Requirements: Python 2.7 and no external libraries like Requests or BeautifulSoup :(
I get the error in the traceback from retrieveUrl when I call this url:
u'http://%E7%9F%A5%E3%81%A3%E5%BE%97%E8%A2%8B.biz/wp-content/uploads/2016/10/104743-300x225.jpg'
As you can see, my server already gives me that url nice and uriencoded-ready, but it still blows up.
def retrieveUrl(url):
req = urllib2.Request(url, None, {'User-Agent': 'Mozilla/5.0 (compatible; Anki)'})
filecontents = urllib2.urlopen(req).read()
path = unicode(urllib2.unquote(url.encode("utf8")), "utf8")
filename, file_extension = os.path.splitext(path)
return filename, file_extension, filecontents
Error Traceback
Traceback (most recent call last):
File "<stdin>", line 1, in <module>
File "C:\Python27\lib\urllib2.py", line 154, in urlopen
return opener.open(url, data, timeout)
File "C:\Python27\lib\urllib2.py", line 431, in open
response = self._open(req, data)
File "C:\Python27\lib\urllib2.py", line 449, in _open
'_open', req)
File "C:\Python27\lib\urllib2.py", line 409, in _call_chain
result = func(*args)
File "C:\Python27\lib\urllib2.py", line 1227, in http_open
return self.do_open(httplib.HTTPConnection, req)
File "C:\Python27\lib\urllib2.py", line 1194, in do_open
h.request(req.get_method(), req.get_selector(), req.data, headers)
File "C:\Python27\lib\httplib.py", line 1057, in request
self._send_request(method, url, body, headers)

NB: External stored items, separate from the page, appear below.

SnP2S6 in R3 was studied in vdW-DF3-opt2, where its magnetization M equals 0.0 Bohr magnetons per atom. Si: silicon with 5 H added, structure ec16a3 was studied in our DFT code (PBEsol), where its total energy change from the initial state equals -1.01 eV. Within r2SCAN, TiSnO3 in R-3c is found to have a volume per atom of 12 Å^3/atom. orthorhombic LaIn₂ in Imma, No. 74 was studied in r²SCAN+rVV10, where its maximum local magnetic moment equals 0.16 μ_B, its saturation magnetic polarisation J_s equals 0.05 T, its magnitude of the spin polarisation P at the Fermi energy equals 2 % and its E(lowest non-FM order) − E(FM) equals 16 meV per magnetic atom. Within r²SCAN+rVV10, B2 TlBr is found to have an E_form of -1.0 eV atom⁻¹. When it is measured, the formation enthalpy is -173 kJ/mol (CsCl type). orthorhombic CaMg₂Al₂₀ in Cmcm, No. 63 was studied in r2SCAN, where its volume per atom equals 18 Å^3/atom. a layer of silicon 20 nm thick, doped with 7.5×10²⁰ cm⁻³ phosphorus on a substrate with 1×10¹⁸ cm⁻³ boron and held at 1250 °C for 0.0047 s with the interstitial concentration scaled by a factor of 0.68 was studied in VASP (r²SCAN) with the Fermi model, where its extent of dopant drive-in equals 14.7 nm, its electrical sheet resistance equals 187 Ω/sq, its profile abruptness at X_j equals 1.25 nm/decade and its active surface doping concentration equals 33.0 10¹⁹ cm⁻³. Within DD-r²SCANH with spin-orbit coupling, orthorhombic Li₃AgO₂ in Ibam, No. 72 is found to have a calculated energy gap of 3.6 eV. Within VASP (PBE), Au dissolved in Rh at 750°C under +1.5 GPa (remark: positive pressure is hydrostatic tension) is found to have an exchange barrier of 1.12 eV, an attempt frequency of 2.63 THz, a diffusion activation energy Q_solute of 3.22 eV and a log₁₀ solute diffusivity (cm²/s) of -17.33. Within our DFT code (r²SCAN), Be-doped GaP (10^17 cm⁻³) grown at 900 °C with an anion share of 0 is found to have a common logarithm of the number of holes per cubic centimeter of 16.98, an acceptor level above the valence band maximum of 0.0392 eV, a log₁₀ solid solubility (cm⁻³) of 19.40 and a dopant supersaturation of -0.982 eV. monoclinic CdGa₂Se₂S₂(101̄) surface in C2, No. 5 was studied in HSE06, with the vacuum from r²SCAN+rVV10, where its IP (HSE06, most stable facet) equals 7.31 eV and its HSE06 electron affinity equals 4.46 eV. tetragonal TmAgS₂ in I4₁md, No. 109 was studied in r2SCAN, where its crystal density equals 6.65 g/cm^3 and its formation energy with respect to competing phases equals 19 meV atom⁻¹. Within RPBE, orthorhombic KVO₂(OH)₂ in P2₁2₁2₁, No. 19 (compare: mixture) is found to have a RPBE equilibrium volume of 15.68 Å^3/atom and a ΔE_f (RPBE) of -1.754 eV atom⁻¹. Within VASP (PBEsol), BAs, doped with 10^15.7 cm⁻³ Mg, grown at 1600 °C with anion share 1 and 10^−1 bar of hydrogen, annealed at 1000 °C is found to have a common logarithm of the number of holes per cubic centimeter of 17.63, an acceptor level above the valence band maximum of 0.0849 eV, a log10 of the compensating charge density in cm⁻³ of 14.92, a log₁₀ solid solubility (cm⁻³) of 13.33 and a dopant supersaturation of 0.881 eV. Within r2SCAN, rhombohedral ScGa₃O₆ in R3, No. 146 is found to have an E_form of -2.5 eV atom⁻¹. Within r2SCAN, orthorhombic SmLu₂Pd₂ in Cmmm, No. 65 is found to have an E_form of -0.7 eV atom⁻¹. orthorhombic LiAlGeSe₄ in I222, No. 23 was studied in DD-RSH-CAM with spin-orbit coupling, where its calculated energy gap equals 3.1 eV. Within r²SCAN+rVV10, monoclinic HfWAs₄(201̄) surface in Cm, No. 8 is found to have a surface formation energy of 1.2 J m⁻². tetragonal RbLiWO₄ in I4̄, No. 82 was studied in r2SCAN, where its volume per atom equals 19 Å^3/atom. The (10-10) surface of BaPt in P63/mmc was studied in r2SCAN, where its work function equals 1.8 eV. Within rev-vdW-DF2, orthorhombic YOBr in Pmmn, No. 59 is found to have a calculated energy gap of 4.3 eV. Within PBE, orthorhombic LuB in Cmcm, No. 63 is found to have a magnetization M of 0.0 Bohr magnetons per atom. ScWReO8 in P3m1 was studied in r2SCAN, where its maximum eigenvalue of the hole effective-mass tensor equals 10.48 mₑ, its splitting between the top two valence bands at the VBM equals 0.15 eV, its smallest splitting between the lowest and next conduction bands near the conduction band minimum equals 0.00 eV and its smallest separation ΔE_min to the next band for near-edge hole states equals 0.00 eV. Within PET-MAD, on a structure that it relaxed and DFT didn't, hexagonal Ti₃SiC₂(0001) surface in P6₃/mmc, No. 194 is found to have a Cl adsorption energy from a machine-learned potential (structure relaxed with the same potential) of -3.65 eV, a MLIP adsorption energy of OH (MLIP-relaxed structure) of -3.04 eV and a ΔE_ads(Cl) − ΔE_ads(OH) (MLIP energies, MLIP-relaxed geometry) of -0.60 eV.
When Hg4SSe2Te (#25) is calculated with PET-OMAD-S (machine-learned potential), the VRH shear modulus G is 12.78 GPa, the Young's modulus (Voigt–Reuss–Hill average) is 35.22 GPa, the Poisson's ratio from the Hill-averaged bulk and shear moduli is 0.377, the polycrystalline P-wave velocity is 2.856 km s⁻¹, the polycrystalline transverse sound velocity is 1.268 km s⁻¹ and the ΘD (elastic) is 138.3 K.

When Ga7As4Sb3 (R3m) is calculated with PBEsol, the VRH shear modulus G is 34.66 GPa, the Young's modulus (Voigt–Reuss–Hill average) is 87.08 GPa, the elastic constant C11 is 109.4 GPa, the elastic constant C12 is 37.96 GPa, the elastic constant C13 is 29.80 GPa and the elastic constant C33 is 121.6 GPa.

We ran PET-OMAD-S (machine-learned potential) on Ru2AlSn (#123) and found that its VRH shear modulus G is 98.96 GPa, its Young's modulus (Voigt–Reuss–Hill average) is 254.6 GPa, its highest zone-center phonon frequency of the computed cell is 282.8 cm^-1, its formation energy referenced to the Pm-3m phases of RuAl and RuSn is -10.38 meV per atom, its Poisson's ratio from the Hill-averaged bulk and shear moduli is 0.287 and its polycrystalline P-wave velocity is 5.806 km s⁻¹.

We ran PBEsol on Rb2TeO2F4 (#87) and found that its VRH shear modulus G is 6.10 GPa, its Young's modulus (Voigt–Reuss–Hill average) is 15.75 GPa, its elastic constant C11 is 19.60 GPa, its elastic constant C12 is 8.46 GPa and its elastic constant C13 is 8.41 GPa.

We ran PET-MAD-S 1.6 (machine-learned potential) on RbKGaF5 (#47) and found that its VRH shear modulus G is 16.26 GPa, its Young's modulus (Voigt–Reuss–Hill average) is 41.28 GPa, its Poisson's ratio from the Hill-averaged bulk and shear moduli is 0.269, its polycrystalline P-wave velocity is 3.900 km s⁻¹, its polycrystalline transverse sound velocity is 2.192 km s⁻¹ and its ΘD (elastic) is 278.4 K.

When NaRbK2OI2 (#107) is calculated with SevenNet-l3i5 (machine-learned potential), the VRH shear modulus G is 3.58 GPa, the Young's modulus (Voigt–Reuss–Hill average) is 9.90 GPa, the elastic constant C11 is 24.95 GPa, the elastic constant C12 is 6.45 GPa, the elastic constant C13 is 8.86 GPa and the elastic constant C33 is 26.09 GPa.

We ran PET-OMAD-S (machine-learned potential) on Ag2InGaSSe3 (P1) and found that its VRH shear modulus G is 15.76 GPa, its Young's modulus (Voigt–Reuss–Hill average) is 43.00 GPa, its highest zone-center phonon frequency of the computed cell is 316.0 cm^-1, its formation energy referenced to the C2 phases of Ag2In2SSe3 and Ag2Ga2SSe3 is 0.361 meV per atom, its Poisson's ratio from the Hill-averaged bulk and shear moduli is 0.364 and its polycrystalline P-wave velocity is 3.631 km s⁻¹.

We ran PET-OMat-S (machine-learned potential) on Sr2Au2ZnSi5 (#38) and found that its VRH shear modulus G is 29.15 GPa, its Young's modulus (Voigt–Reuss–Hill average) is 76.77 GPa, its highest zone-center phonon frequency of the computed cell is 346.2 cm^-1, its formation energy referenced to the I4mm phases of SrAuZn3 and SrAuSi3 is 19.45 meV per atom, its Poisson's ratio from the Hill-averaged bulk and shear moduli is 0.317 and its polycrystalline P-wave velocity is 4.127 km s⁻¹.

When CuGeF6 (P-1) is calculated with PBEsol, the VRH shear modulus G is 26.82 GPa, the Young's modulus (Voigt–Reuss–Hill average) is 62.41 GPa, the largest on-site spin moment is 0.750 μB, the Poisson's ratio from the Hill-averaged bulk and shear moduli is 0.163, the polycrystalline P-wave velocity is 3.930 km s⁻¹ and the polycrystalline transverse sound velocity is 2.493 km s⁻¹.

We ran EAM (force field) on MoPt8 (#139) and found that its VRH shear modulus G is 55.92 GPa, its Young's modulus (Voigt–Reuss–Hill average) is 156.6 GPa, its elastic constant C11 is 350.5 GPa, its elastic constant C12 is 198.6 GPa, its elastic constant C13 is 234.5 GPa and its elastic constant C33 is 308.7 GPa.

We ran PBEsol on AcLu3O6 (#8) and found that its VRH shear modulus G is 49.49 GPa, its Young's modulus (Voigt–Reuss–Hill average) is 133.2 GPa, its highest zone-center phonon frequency of the computed cell is 602.5 cm^-1, its formation energy referenced to the P-3m1 phases of Ac2O3 and Lu2O3 is 38.27 meV per atom, its Poisson's ratio from the Hill-averaged bulk and shear moduli is 0.345 and its polycrystalline P-wave velocity is 4.554 km s⁻¹.

We ran PBEsol on BaSrHf3Se8 (#8) and found that its VRH shear modulus G is 14.62 GPa, its Young's modulus (Voigt–Reuss–Hill average) is 39.51 GPa, its Poisson's ratio from the Hill-averaged bulk and shear moduli is 0.351, its polycrystalline P-wave velocity is 3.214 km s⁻¹ and its polycrystalline transverse sound velocity is 1.541 km s⁻¹.

We ran HSE06 on NbCoPdSi2 (#119) (remark: doubtful) and found that its VRH shear modulus G is 60.41 GPa, its Young's modulus (Voigt–Reuss–Hill average) is 163.5 GPa, its elastic constant C11 is 225.8 GPa, its elastic constant C12 is 179.6 GPa, its elastic constant C13 is 142.9 GPa and its elastic constant C33 is 288.4 GPa.

We ran AM05 on SrCaAgP (#216) and found that its VRH shear modulus G is 26.38 GPa, its Young's modulus (Voigt–Reuss–Hill average) is 66.52 GPa, its elastic constant C11 is 98.69 GPa, its elastic constant C12 is 20.18 GPa, its elastic constant C44 is 20.12 GPa and its Poisson's ratio from the Hill-averaged bulk and shear moduli is 0.261.

When MgAgP (P4/nmm) is calculated with PET-MAD-S 1.6 (machine-learned potential), the VRH shear modulus G is 35.46 GPa, the Young's modulus (Voigt–Reuss–Hill average) is 93.17 GPa, the elastic constant C11 is 136.0 GPa, the elastic constant C12 is 45.99 GPa, the elastic constant C13 is 64.89 GPa and the elastic constant C33 is 128.2 GPa.

We ran MACE-MPA-0 (machine-learned potential) on In2Ga3Sb3As2 (R3m) and found that its VRH shear modulus G is 22.09 GPa, its Young's modulus (Voigt–Reuss–Hill average) is 57.34 GPa, its elastic constant C11 is 81.73 GPa, its elastic constant C12 is 32.36 GPa, its elastic constant C13 is 26.21 GPa and its elastic constant C33 is 92.29 GPa.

File "C:\Python27\lib\httplib.py", line 1097, in _send_request
self.endheaders(body)
File "C:\Python27\lib\httplib.py", line 1053, in endheaders
self._send_output(message_body)
File "C:\Python27\lib\httplib.py", line 897, in _send_output
self.send(msg)
File "C:\Python27\lib\httplib.py", line 859, in send
self.connect()
File "C:\Python27\lib\httplib.py", line 836, in connect
self.timeout, self.source_address)
File "C:\Python27\lib\socket.py", line 557, in create_connection
for res in getaddrinfo(host, port, 0, SOCK_STREAM):
File "C:\Python27\lib\encodings\idna.py", line 164, in encode
result.append(ToASCII(label))
File "C:\Python27\lib\encodings\idna.py", line 76, in ToASCII
label = nameprep(label)
File "C:\Python27\lib\encodings\idna.py", line 38, in nameprep
raise UnicodeError("Invalid character %r" % c)
UnicodeError: Invalid character u'\x9f'
I haven't managed to even figure out what character u'\x9f' is. Any ideas how I can fix that function to get the filecontents?